Underwood simply figured it was a sin to kill cripples, be they standing, sitting, or escaping. He likened Tom’s death to the senseless slaughter of songbirds by hunters and children” (Lee, 323). Tom a, well-mannered, god-loving, and a joyous father, did not deserve to be killed or even put into jail. Tom was just another example of racism in the southern states. The so-called “trial” was a doomed attempt of showing Maycombs society that a man’s skin color does not matter. Tom Robinson’s senseless, inhumane, and unjust murder is just another notch on the belt of the racist society in Maycomb.
In the same way, Arthur (Boo) Radley can also be worthy of receiving the name of “mockingbird”. In Harper Lee’s To Kill a Mockingbird Scout once stated “Mr.

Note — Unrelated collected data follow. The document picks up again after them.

Orthorhombic InBN2 from first principles

InBN2 was modelled from AlBN2 (Pmmn; itself made from BN by substitution) by replacing Al by In.

VASP relaxed the cell in rev-vdW-DF2, with PBE PAW potentials (B, N, In_d), a 520 eV cutoff, Gaussian smearing of 0.1 eV. That geometry also served for r2SCAN+rVV10 (VASP).

Computing times, on virtual CPUs of a shared server
Method | k-points | One run
rev-vdW-DF2 (VASP) | 14×7×8 | 3.9 min on 1 CPU
r2SCAN+rVV10 (VASP) | 14×7×8 | 8.4 min on 2 CPUs
One run is the wall time to compute the 8-atom cell from scratch, at fixed geometry with those k-points, plus any analysis of its bands, orbitals and charges, which differs between methods.

A machine-learned potential finds that this structure, once disturbed, distorts and gains at least 181 meV per atom.

Orthorhombic, Pmmn (No. 59, origin choice 1), with a = 2.860 Å, b = 5.655 Å, c = 5.612 Å
B 2a (0, 0, 0.624)
N 2b (0, 1/2, 0.492), 2a (0, 0, 0.878)
In 2b (1/2, 0, 0.141)

In has 3 N at 2.05 to 2.06 Å; B has 3 N at 1.43 to 1.57 Å.

Property | rev-vdW-DF2 | r2SCAN+rVV10
Band gap (eV) | 0.56 | 0.85
Formation energy (eV/atom) | −0.083 | n/a
Volume per atom (Å³) | 11.35 | n/a
Harmonic-mean electron mass (m_e) | 0.234 | n/a
Harmonic-mean hole mass (m_e) | 0.30 | n/a

In rev-vdW-DF2 the gap is direct; the valence edge is mainly N p; the conduction edge is mainly N s, N p and In s.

CsAc2F7 (Cmmm)

The starting structure is a calculated one, made by putting other elements into a structure from the Materials Project or the Crystallography Open Database and relaxing it with the learned potential PET-OMat.

Method
Structure relaxed by HSE06 in a DFT program. Also run on that structure: r2SCAN+SOC and the hybrid HISS+SOC. Relaxed separately: r2SCAN.

Computing times, on virtual CPUs of a shared AMD EPYC server
Method | k-points | One run
HSE06 | 4×4×5 | 54 s on 4 CPUs
r2SCAN | 4×4×5 | 64 s on 1 CPU
r2SCAN+SOC | 4×4×5 | 57 s on 2 CPUs
HISS+SOC | 2×2×3 | 3.8 min on 4 CPUs
One run is the wall time to compute the 10-atom cell from scratch, at fixed geometry with those k-points, plus any analysis of its bands, orbitals and charges, which differs between methods.

HISS is a doubly range-separated hybrid on PBE, with exact exchange only at middle range.

Structure
{"space_group": "Cmmm (No. 65)", "abc_angstrom": [7.812, 12.54, 4.822], "angles": [90, 90, 90], "sites": [["F", "2c", 0, 0.5, 0.5], ["F", "4i", 0, 0.2862, 0], ["F", "8q", 0.1896, 0.1472, 0.5], ["Cs", "2a", 0, 0, 0], ["Ac", "4j", 0, 0.3068, 0.5]]}

Ac has 7 F at 2.42 to 2.49 Å.

Properties
Property | Method and value
Band gap (eV) | HSE06 gives 7.64, r2SCAN gives 6.44, r2SCAN+SOC gives 6.25, HISS+SOC gives 8.28
Formation energy (eV/atom) | HSE06 gives −4.025, r2SCAN gives −4.136
Volume per atom (Å³) | HSE06 gives 23.62, r2SCAN gives 23.29
Harmonic-mean electron mass (m_e) | r2SCAN gives 0.560

In HSE06 the gap is direct.

Stability
At 0 K, PBEsol in a DFT program finds it unstable against strain.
Crystal record: Ca2ScVO6 (I4/m)

Ca2ScVO6 was built from Sr2ScVO6 (I4/m; itself made from SrTiO3 by substitution) by replacing Sr by Ca.

Our DFT code relaxed the cell in PBE, with our DFT code's soft PAW datasets, plane waves to 420 eV, Gaussian smearing of 0.02 eV. That geometry also served for the hybrid HSE06 (our DFT code) and LAK (VASP). A copy was also relaxed with the machine-learned potential CHGNet 0.3.0.

Computing times, on virtual CPUs of a shared Intel Xeon (Granite Rapids) server
Method | k-points | One run
PBE (our DFT code) | 7×7×7 | 18 s on 1 CPU
LAK (VASP) | 7×7×7 | not given
HSE06 (our DFT code) | 4×4×4 | 71 s on 2 CPUs
CHGNet 0.3.0 | n/a | under 1 s on 1 CPU
One run is the wall time to compute the 10-atom cell from scratch, at fixed geometry with those k-points, plus any analysis of its bands, orbitals and charges, which differs between methods.

A machine-learned potential finds that this structure, once disturbed, distorts and gains at least 13 meV per atom.

The crystal is tetragonal (I4/m). Its primitive cell in extended XYZ format, in Å:
10
Lattice="-2.7221 2.7221 -3.9471 2.7221 -2.7221 -3.9471 -2.7221 -2.7221 3.9471" pbc="T T T"
O -3.809 -0.943 0
O -1.779 -1.087 -3.947
O -0.943 -1.635 0
O 1.087 -1.779 -3.947
O 0 0 -1.884
O 0 0 -6.01
Sc 0 0 -3.947
V 0 0 0
Ca -2.722 0 -1.974
Ca 0 -2.722 -1.974

Ca has 8 O at 2.44 to 2.72 Å; Sc has 6 O at 2.06 to 2.08 Å; V has 6 O at 1.88 to 1.89 Å.

At 0 K, PBE finds it unstable, with imaginary vibration at the zone centre (down to 118i cm⁻¹).

Band gap (eV): PBE gives 1.60, HSE06 gives 2.92, LAK gives 1.98
Formation energy (eV/atom): PBE gives −2.929
Volume per atom (Å³): PBE gives 11.70, CHGNet 0.3.0 gives 11.84
Harmonic-mean electron mass (m_e): PBE gives 1.001, LAK gives 1.164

Tate was right… Well it would be sort of like shootin’ a mockingbird, wouldn’t it? ” (370). Scout, a adolescent, knows that if her society discovers that Boo helps them and saves their lives, it would be the same injustice as the killing a mockingbird. Arthur is a shy, burdened, and ignored man, thrusting him into the spotlight would be a sin. He saves their lives and doing that helps society take his own life.
Maycombs society is cruel. Arthur Radley deserves to be able to live a normal life but because of all the gossip and cruel jokes, Boo does not want to leave his home. Heck Tate makes the correct decision by keeping that night’s events a secret. Killing a mockingbird is a sin that Sheriff Tate does not want to be on his mind for the rest of his life. Equally important, Charles Baker Harris (Dill) has the characteristic of portraying a mockingbird. “They do get on a lot better without me. I can’t help them any. They ain’t mean… You are not a boy.
Boys go out and play baseball; they don’t hang around the house worryin’ their folks” (Lee, 191). Dill’s parents did not expect to have a child. A parent is supposed to show their juvenile child unconditional love, no matter what the situation. Dill’s parents do not love him. From the moment Dill was born his parents did not show him love. A young child is a mockingbird just as much as anyone else. Dill did not deserve have parents who ignore him like that. A parent must love his/her child no matter what ( you already said that- delete). Dill’s blood has the same make-up as his parents.
He should be loved not be treated with arrogance. Therefore, no man has an excuse to kill a mockingbird. Innocent people should not suffer because of unjust abuse. Harper Lee’s To Kill a Mockingbird has a handful of “mockingbird” characters such as, Tom Robinson, Arthur Boo Radley, and Dill. Beautiful songbirds deserve to be loved unconditionally and listened to, not be killed, or made fun of. (or lose any love-delete). A lovely and beautiful songbird living in nature should be treated the same as a person characterized as a mockingbird living in a humane society.